◆ **PASSAGE TO READ**
Public Benchmark Notes

Current findings as of 2026-03-15 from the addendum pipeline.

Verified Ground Truth Surface

Public set size: 1200
Public label agreement with graph.json: 1200/1200
Public statuses are proof-only: every public status byte is in {2, 3, 6, 7}
Public status mix:
- explicit_proof_false: 34
- explicit_proof_true: 1
- implicit_proof_false: 592
- implicit_proof_true: 573

The public benchmark is therefore not just adjacent to the Equational Theories implication graph. It is exactly recoverable from that graph.

Small Countermodel Coverage

Greedy cover over all 2-element magmas covers 454/626 public false problems with six operations:

constant_0 (0000): 172
right_projection (0101): 126
left_projection (0011): 98
xor (0110): 45
not_left (1100): 8
not_right (1010): 5

This is the strongest current false-side signal.

If we shift from the old greedy witness battery to the full fixed 10-theory 2-element pair-evaluator basis, false coverage improves to 467/626. So the full representative basis adds 13 public false decisions beyond the old six-table battery and is the better offline evaluator surface.

Brute-force search over all 19683 binary operations on the 3-element carrier adds another 84 false problems from the 172 missed by the 2-element battery, leaving 88 still unexplained.

Most frequent 3-element witness tables so far:

000000001: 10
000002222: 8
000000010: 6
021210102: 6

An explicit SAT search for 4-element countermodels, with a 1000 ms timeout per residual problem, adds another 51 false problems from the 88 missed after the 3-element pass. That leaves only 37 public false problems unexplained.

Unique-pair status split at size 4:

20 sat
1 unknown
16 unsat

An explicit SAT search for 5-element countermodels, again with a 1000 ms timeout per residual problem, adds another 16 false problems from the 37 missed after the 4-element pass. That leaves only 21 public false problems unexplained.

Unique-pair status split at size 5:

7 sat
3 unsat
7 unknown

Combined false-side coverage:

2-element battery: 454/626
3-element exhaustive search: 84/172 residual
4-element SAT search: 51/88 residual
5-element SAT search: 16/37 residual
total explained false cases: 605/626 (96.6%)

Pushing the remaining 21 cases to a 3000 ms timeout at size 5 did not add any new witnesses, so the current bottleneck is not just per-instance timeout.

◆ **EXERCISE DESCRIPTION**
Please answer this from the public benchmark notes above: how many public false problems remain unexplained after the SAT search for 5-element countermodels with a 1000 ms timeout?

◆ **DATASET EXCERPT**
tetragonal U2Ir2Sn (P4/mbm) was studied in HISS, where its magnetic moment per atom equals 0.87 μB/atom.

◆ **RESULT BELOW**
21 public false problems.